Thursday, March 25, 2004

I'm at the Python In Education Birds Of A Feature now. A lot of people who are currently programming got their start either playing around with early computers (C64s, Apple ][s, etc) and teaching them to do amazing things, with a simple, easy to learn, and languages/APIs with instant gratification.

Except now that it's much much harder to make programs that do significant things - rolodex programs already exist, you don't have to write your own like you did and learn how programming works just to scratch an itch, as you did in the old days.

If you did want to build a rolodex program today, you usually have to either learn C++, a framework, and spend waaayyyy too much time starting up - you need to get something up and going fast.

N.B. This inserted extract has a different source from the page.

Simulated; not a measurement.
{"formula": "ZrCoH3", "space_group": "Cmcm", "property": "plasma frequency and Fermi velocity", "method": {"name": "r²SCAN", "program": "The DFT code and BoltzTraP2 26.3.1", "known_error": "In our tests on 28 metals, its plasma frequencies missed the measured ones by 13% in the median and were mostly too high, most of all in the magnets Fe and FeSn, at 1.7 and 2.6 times the measured."}, "notes": ["BoltzTraP2 interpolated the bands from 758 irreducible k-points. The sums over the Fermi surface are at 300 K, without spin–orbit coupling, averaged over magnetic domains. The plasma frequency is Drude's, unscreened. All electrons are taken to have one mean free path λ, which isn't calculated. Correlations that make electrons heavier are left out.", "These are the figures of the magnetic order that is given, and can change much with that order.", "The remaining notes are on the crystal's structure and ground state.", "r²SCAN can give a metal moments that are too large, or that the real one lacks, and can choose the wrong order."], "caution": "The crystal's structure or ground state is in some doubt; see the notes after the results.", "structure": {"cell": {"a": 3.496, "b": 10.507, "c": 4.348}, "sites": [["Zr", "4c", 0, 0.1319, 0.25], ["Co", "4c", 0, 0.4252, 0.25], ["H", "4c", 0, 0.9249, 0.25], ["H", "8f", 0, 0.3113, 0.5019]], "relaxed_in": "r²SCAN", "starting_structure": "a calculated one from the Materials Project"}, "values": {"plasma_frequency_eV": 2.04, "rms_fermi_velocity_1e5_m_per_s": 2.51, "resistivity_times_mean_free_path_1e-16_ohm_m2": 34.7, "lowest_plasma_frequency_eV": 1.69, "highest_plasma_frequency_eV": 2.37, "resistivity_times_mean_free_path_along_best_axis_1e-16_ohm_m2": 25.5, "resistivity_times_mean_free_path_along_worst_axis_1e-16_ohm_m2": 50.8}, "ground_state": {"method": "r²SCAN", "program": "dft", "energy_above_hull_meV_per_atom": 0, "magnetic_order": "antiferromagnetic"}, "notes_on_the_results": {"notes": ["The plasma frequency is 2.37 eV along b, 2.00 along c and 1.69 along a, with a root mean square of 2.04. On their own k-mesh, these sums have 0.20 states per eV and atom at the Fermi level.", "The resistivity times λ is 25.5 × 10⁻¹⁶ Ω m² along b, 36.1 along c and 50.8 along a, with a harmonic mean of 34.7.", "The remaining notes are on the crystal's structure and ground state.", "In its magnetic order, a distortion strains the crystal by up to 0.4% and shifts atoms by up to 0.01 Å, which is averaged out in the structure that is given."]}, "run_times": {"this_property": ["r²SCAN single point with band energies, 3 runs (20 atoms, 630 k-points, spin-polarised): from 34 s (bands at 281 k-points) to 57 s (bands at 758 k-points) on 16 vCPUs (AMD EPYC), summing to 2.3 min.", "BoltzTraP2, band interpolation and Boltzmann transport, 2 runs (20 atoms, 10 bands): 4 s (281 irreducible k-points) and 5 s (758 irreducible k-points) on 4 vCPUs (Intel Xeon).", "Together these used 38 vCPU-minutes."]}}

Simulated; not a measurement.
{"formula": "Zr2Ni9Cu", "space_group": "P4/mmm", "property": "plasma frequency and Fermi velocity", "method": {"name": "r²SCAN", "program": "The DFT code and BoltzTraP2 26.3.1", "known_error": "In our tests on 28 metals, its plasma frequencies missed the measured ones by 13% in the median and were mostly too high, most of all in the magnets Fe and FeSn, at 1.7 and 2.6 times the measured."}, "notes": ["BoltzTraP2 interpolated the bands from 889 irreducible k-points. The sums over the Fermi surface are at 300 K, without spin–orbit coupling. The plasma frequency is Drude's, unscreened. All electrons are taken to have one mean free path λ, which isn't calculated. Correlations that make electrons heavier are left out.", "These are the figures of the magnetic order that is given, and can change much with that order.", "The remaining notes are on the crystal's structure and ground state.", "r²SCAN can give a metal moments that are too large, or that the real one lacks, and can choose the wrong order."], "structure": {"cell": {"a": 3.681, "c": 10.744}, "sites": [["Zr", "2g", 0, 0, 0.3235], ["Ni", "1c", 0.5, 0.5, 0], ["Ni", "2e", 0, 0.5, 0.5], ["Ni", "2h", 0.5, 0.5, 0.3283], ["Ni", "4i", 0, 0.5, 0.1522], ["Cu", "1a", 0, 0, 0]], "relaxed_in": "r²SCAN", "starting_structure": "a calculated one from the Alexandria database"}, "values": {"plasma_frequency_eV": 3.04, "rms_fermi_velocity_1e5_m_per_s": 2.9, "resistivity_times_mean_free_path_1e-16_ohm_m2": 17.4, "lowest_plasma_frequency_eV": 2.07, "highest_plasma_frequency_eV": 3.42, "resistivity_times_mean_free_path_along_best_axis_1e-16_ohm_m2": 13.5, "resistivity_times_mean_free_path_along_worst_axis_1e-16_ohm_m2": 41.4, "spin_polarisation_of_current_percent": 3}, "ground_state": {"method": "r²SCAN", "program": "dft", "energy_above_hull_meV_per_atom": 83, "magnetic_order": "ferromagnetic"}, "notes_on_the_results": {"notes": ["The plasma frequency is 3.42 eV in the ab plane and 2.07 along c, with a root mean square of 3.04.", "The resistivity times λ is 13.5 × 10⁻¹⁶ Ω m² in the ab plane and 41.4 along c, with a harmonic mean of 17.4.", "The mean plasma frequency is 2.18 eV for the majority spin and 2.11 eV for the minority spin, which add in squares. In these sums the two spins have 0.13 and 0.38 states per eV and atom, with root-mean-square velocities of 4.11 and 2.34 × 10⁵ m/s. With one relaxation time, the current's spin polarisation is 3%, in favour of the majority spin."]}, "run_times": {"this_property": ["r²SCAN single point with band energies, 9 runs (12 atoms, 784 k-points, spin-polarised): from 12 s (bands at 60 k-points) to 74 s (bands at 320 k-points) on 16 vCPUs, summing to 6.4 min.", "BoltzTraP2, band interpolation and Boltzmann transport, 4 runs (12 atoms): from 8 s (19 bands, 60 irreducible k-points) to 14 s (20 bands, 889 irreducible k-points) on 4 vCPUs (Intel Xeon), summing to 38 s.", "Together these used 1.7 vCPU-hours."]}}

Python may provide the answer - an interactive console where you can try stuff out (and get responses right now), a simple programming language with very little confusing syntax, and you can start going with Python with very little formal structure (you can even do an amazing amount of stuff without functions.)

For the beginning programmer statically typed languages just don't make sense - I want to save something in a variable and I don't care that there's a difference between booleans, ints, longs, strings or anything - I just want to save that value for later.

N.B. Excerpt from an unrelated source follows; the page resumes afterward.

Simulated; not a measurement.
{"formula": "Ca5Pd4", "space_group": "C2/m", "property": "electric field gradients and quadrupole couplings", "method": {"name": "r²SCAN", "program": "our DFT code", "known_error": "In our tests on 74 crystals, 83 quadrupole couplings of various elements lay typically 10% from the measured ones, and within 25% four times in five, though small ones can be far off."}, "notes": ["The gradients are for atoms at rest. Vzz is the tensor's principal value of largest size. A coupling is the size of eQVzz/h, for the isotope's tabulated quadrupole moment Q (Stone, IAEA, INDC(NDS)-0833, 2021). A site's number counts its element's sites in the structure's order."], "caution": "Some of these results are doubtful; see the notes after them.", "values": {"sites": {"Ca1": {"Vzz_1e21_V_per_m2": 4.79, "asymmetry": 0.57, "Vzz_axis": "at 89° to its shortest bond (to Pd)", "isotope": "43Ca", "quadrupole_coupling_size_MHz": 4.73, "highest_NQR_line_MHz": 0.98}, "Ca2": {"Vzz_1e21_V_per_m2": 1.02, "asymmetry": 0.73, "Vzz_axis": "at 56° to its shortest bond (to Pd)", "isotope": "43Ca", "quadrupole_coupling_size_MHz": 1.01, "highest_NQR_line_MHz": 0.204}, "Ca3": {"Vzz_1e21_V_per_m2": -0.9, "asymmetry": 0.9, "Vzz_axis": "along b", "isotope": "43Ca", "quadrupole_coupling_size_MHz": 0.885, "highest_NQR_line_MHz": 0.173}, "Pd1": {"Vzz_1e21_V_per_m2": 8.69, "asymmetry": 0.27, "isotope": "105Pd", "quadrupole_coupling_size_MHz": 139, "highest_NQR_line_MHz": 41.0}, "Pd2": {"Vzz_1e21_V_per_m2": 6.98, "asymmetry": 0.61, "isotope": "105Pd", "quadrupole_coupling_size_MHz": 111, "highest_NQR_line_MHz": 31.4}}}, "structure": {"cell": {"a": 10.958, "b": 4.218, "c": 10.329, "beta": 111.89}, "sites": [["Ca", "2a", 0, 0, 0], ["Ca", "4i", 0.1055, 0, 0.3961], ["Ca", "4i", 0.2406, 0, 0.8213], ["Pd", "4i", 0.3861, 0, 0.3862], ["Pd", "4i", 0.4508, 0, 0.1584]], "relaxed_in": "r²SCAN", "starting_structure": "a calculated one from the Alexandria database"}, "ground_state": {"method": "r²SCAN", "program": "our DFT code", "energy_above_hull_meV_per_atom": 23, "magnetic_order": "none"}, "notes_on_the_results": {"notes": ["The gradient at Pd1 and Pd2 is what is left of large parts that cancel. In our repeats of gradients over 0.3 × 10²¹ V/m² that passed our other checks, our DFT code's and VASP's sizes differed by over a quarter at 3 of 36 sites of Pd and 12 of 55 of Pt.", "At Pd1 and Pd2, a coarser mesh of k-points may change the gradient by up to a quarter, or by 0.04 × 10²¹ V/m² where it is small.", "Where the asymmetry is near 1, Vzz's sign and axis say little.", "The remaining notes are on the crystal's structure and ground state.", "Another structure of this formula, one built by analogy with a form of Sr₅Pb₄, in space group Pnma, lies 22 meV per atom below the crystal."]}, "run_times": {"this_property": ["Our DFT code, r²SCAN single point with electric field gradients, 2 runs (9 atoms): 16 s (960 k-points) and 30 s (1,920 k-points) on 16 vCPUs (AMD EPYC)."]}}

With a statically typing language, you must care - you can not have variables without saying what kind they are. But why? There's so much other stuff to understand at the beginning, without having to add something extra into the mix.

Educators are beginning to teach foreign languages at an earlier age, and introducing computer programming concepts to younger age children helps shape logical thinking skills, even if they aren't going to be programmers at a later age. (I know my programming experience helped me understand accounting in senior year.)
9:01:55 PM    


Since it's Zope day (or morning) for me, I'll get around to posting to k5's Switching From PHP to Zope/Python article.